For a lesser writer, this would ruin the entire book. But even as I read that scene, I was absorbed in the tension and driven on by the characters. Dan Wells kept me hooked throughout one of the more jarring moments I’ve read in the last few years. All because, to put it frankly, he’s one heck of a writer.

Overall, Mr. Monster is a better book than the first in the series. It pushed my engagement with the characters and their lives further. But more than that, Mr. Monster gave me moments of dread and terror. And that’s all you can ask for when you pick up a Horror novel.

Book Review: Saint Odd

I consider Odd Thomas to be one of the greatest books ever written, and the character who shares the name to be one of the greatest characters written.

So it’s only natural that I’ve read all the novels, the “interlude” novella, and the prequel short story. It’s only natural that I’d wait impatiently for the moment I could get my hands on the final novel, read it voraciously over the course of the next day, and immediately start tapping out a review.

So, how was it?

About how I’d expected. I loved some things about it, found others lackluster. Some things surprised me, others were just as I’d expected.

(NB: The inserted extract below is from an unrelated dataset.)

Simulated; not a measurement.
{"formula": "Nb3Co4Ga2", "space_group": "P-3m1", "property": "orbital make-up of the electronic states", "method": {"name": "r²SCAN, with Löwdin's projections of the states", "program": "our DFT code", "known_error": "In our tests on 61 crystals, our DFT code and VASP agreed within 0.05 eV on a centre and 1 point on a share nine times in ten, but another choice of orbitals often changes a share by 10 to 60% of itself, and typically moves a centre by 0.1 eV, or by 0.3 for an early metal's d and 0.7 for a metal's p."}, "notes": ["Our DFT code projects the states on free atoms' orbitals, made orthogonal by Löwdin's method, and our own script averages over energy, so counts and shares are approximate.", "A shell's centre is the mean energy of the middle 80% of its filled states, over all its element's atoms, and its marks are the means around their 10% and 90% points. Its count includes its share of the bonds, so a formally empty shell has one too.", "Energies are from the Fermi level, and states are counted down to −12 eV, or −17 for Nb 4d, Ga 4s and Ga 4p. A shell may have gaps between its marks, so its centre is a mean and needn't be a level. Weight in a distant band can pull a mark far out, and the centre too.", "Densities of states are of both spins, and are converged to about 5%, except beside narrow peaks and in dips. Those at the Fermi level are averaged over about 0.1 eV, so beside a steep edge they take in its tail.", "The rest of the states lies in shells that aren't named, such as most elements' outer s, or in no orbital, as between the atoms. Most metals' empty p shells aren't projected on, so their neighbours' counts and shares take in part of that weight.", "The remaining notes are on the crystal's structure and ground state.", "r²SCAN puts the magnetic metals Cr, Fe and Co too low in energy beside many of their compounds, so one that has been made can seem unstable, most of all where that element is among its competing phases.", "r²SCAN can give a metal moments that are too large, or that the real one lacks, and can choose the wrong order."], "values": {"filled_shells": {"Nb 4d": {"electrons_per_atom": 4.4, "centre_eV": -2.82, "lower_mark_eV": -5.4, "upper_mark_eV": -0.7}, "Co 3d": {"electrons_per_atom": 7.8, "centre_eV": -2.39, "lower_mark_eV": -4.0, "upper_mark_eV": -0.9}, "Ga 4s": {"electrons_per_atom": 1.1, "centre_eV": -7.76, "lower_mark_eV": -9.0, "upper_mark_eV": -3.5}, "Ga 4p": {"electrons_per_atom": 2.6, "centre_eV": -3.6, "lower_mark_eV": -5.7, "upper_mark_eV": -1.1}}, "states_at_the_fermi_level_per_eV_per_atom": 0.41, "mean_states_per_eV_per_atom_in_ranges_from_the_fermi_level": {"−1.5 to 0 eV": 0.87, "−0.3 to 0 eV": 0.51, "0 to 0.3 eV": 0.38, "0 to 1.5 eV": 0.71}, "shares_at_the_fermi_level_percent": {"Nb 4d": 50, "Co 3d": 35, "Ga 4p": 7, "Ga 4s": 1, "the rest": 6}, "states_at_the_fermi_level_per_eV_per_atom_of_its_element": {"Nb 4d": 0.61, "Co 3d": 0.33, "Ga 4s": 0.021, "Ga 4p": 0.14}}, "structure": {"cell": {"a": 4.235, "c": 7.928}, "sites": [["Nb", "1a", 0, 0, 0], ["Nb", "2d", "1/3", "2/3", 0.4202], ["Co", "2c", 0, 0, 0.3331], ["Co", "2d", "1/3", "2/3", 0.1007], ["Ga", "2d", "1/3", "2/3", 0.7825]], "relaxed_in": "r²SCAN", "starting_structure": "a calculated one from the Alexandria database"}, "ground_state": {"method": "r²SCAN", "program": "our DFT code", "energy_above_hull_meV_per_atom": 96, "magnetic_order": "ferromagnetic"}, "notes_on_the_results": {"notes": ["Within 1.5 eV of the Fermi level the density of states, per eV and atom and averaged over about 0.1 eV, is highest (1.47) at −1.40 eV. Within 1.5 eV of the Fermi level it is lowest (0.37) at +0.30 eV."]}, "run_times": {"this_property": ["Our DFT code, r²SCAN single point with density of states (9 atoms, 500 k-points, 2,916-point k-mesh for the density of states, spin-polarised): 85 s on 16 vCPUs (Intel Xeon)."]}}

After the first few pages, Odd felt like Odd. Following him felt natural and right, as he returned to Pico Mundo. The voice was familiar and comforting, and in places the tension had the same familiar build that drove the early books so relentlessly, so effectively.

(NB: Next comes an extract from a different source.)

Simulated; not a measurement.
{"formula": "NiCu", "space_group": "Cm", "property": "Bader charges", "method": {"name": "r²SCAN, with Bader's analysis of the density", "program": "our DFT code", "known_error": "In our tests on over 100 crystals, our DFT code's and VASP's mean charges of an element differed by 0.01 e in the median, and by about 0.3 e at most, in perchlorates, where our DFT code's match a calculation with all the electrons."}, "notes": ["A Bader charge is not an oxidation state: in a salt it's usually smaller, and in an alloy it also counts how the atoms share the space.", "Our own script averages the atoms' charges, and gives any maximum of the density on a bond between two like atoms of a non-metal or metalloid to those atoms.", "Electrons between the atoms, as in an electride, count as an atom's unless the density has a maximum there.", "The remaining notes are on the crystal's structure and ground state.", "r²SCAN can give a metal moments that are too large, or that the real one lacks, and can choose the wrong order."], "caution": "The crystal's structure or ground state is in some doubt; see the notes after the results.", "structure": {"cell": {"a": 9.322, "b": 2.478, "c": 5.893, "beta": 105.48}, "sites": [["Ni", "2a", 0, 0, 0], ["Ni", "2a", 0.0546, 0, 0.6107], ["Ni", "2a", 0.3972, 0, 0.2777], ["Cu", "2a", 0.3348, 0, 0.6661], ["Cu", "2a", 0.6703, 0, 0.3323], ["Cu", "2a", 0.7232, 0, 0.9448]], "relaxed_in": "r²SCAN", "starting_structure": "a calculated one from the Alexandria database"}, "values": {"mean_charges_e": {"Ni": -0.03, "Cu": 0.03}, "mean_basin_volumes_Å3": {"Ni": 11.0, "Cu": 10.8}}, "ground_state": {"method": "r²SCAN", "program": "our DFT code", "energy_above_hull_meV_per_atom": 65, "magnetic_order": "antiferromagnetic", "kind_of_order_is_decided_in_this_method": false}, "notes_on_the_results": {"notes": ["The remaining notes are on the crystal's structure and ground state.", "Another structure of this formula, one from the Materials Project in space group R-3m, lies 26 meV per atom below the crystal.", "The magnetic order is undecided, since the lowest states are too close to rank with confidence."]}, "run_times": {"this_property": ["Our DFT code, r²SCAN single point with Bader charges (12 atoms, 768 k-points, spin-polarised): 2.1 min on 16 vCPUs (AMD EPYC)."]}}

The book had several problems, though. The series-long tradition of retcon was firmly in place here, sometimes being just as obvious and cringe-worthy as that in Forever Odd, the second book in the series. In addition, the callbacks to the original novel–of which there were many–felt cheap and forced in many places.

All of that, every last bit of it, could have been forgiven. There were moments of true brilliance in this novel. Moments when it felt true to the original, or even better, when it felt like an honest continuation of the story, and an honest evolution of the character.

But then, the ending.

The last fifteen pages felt like they were only put through one solid draft and never revised. They felt like a summary of what happened, rather than prose SHOWING what happened. They felt lazy and rushed. I felt apathy from the author. And what else could I feel in return but apathy, and perhaps a little sadness?

The book got done what it needed to get done. It didn’t RUIN the overall series. But by no means did it belong in a series with the first novel.

Saint Odd is worth a read  if you’re a die hard fan of the series, who must know how it ends. But if you’re a casual fan, just stick with the first three books. A cynical part of me says to stick with just the first one.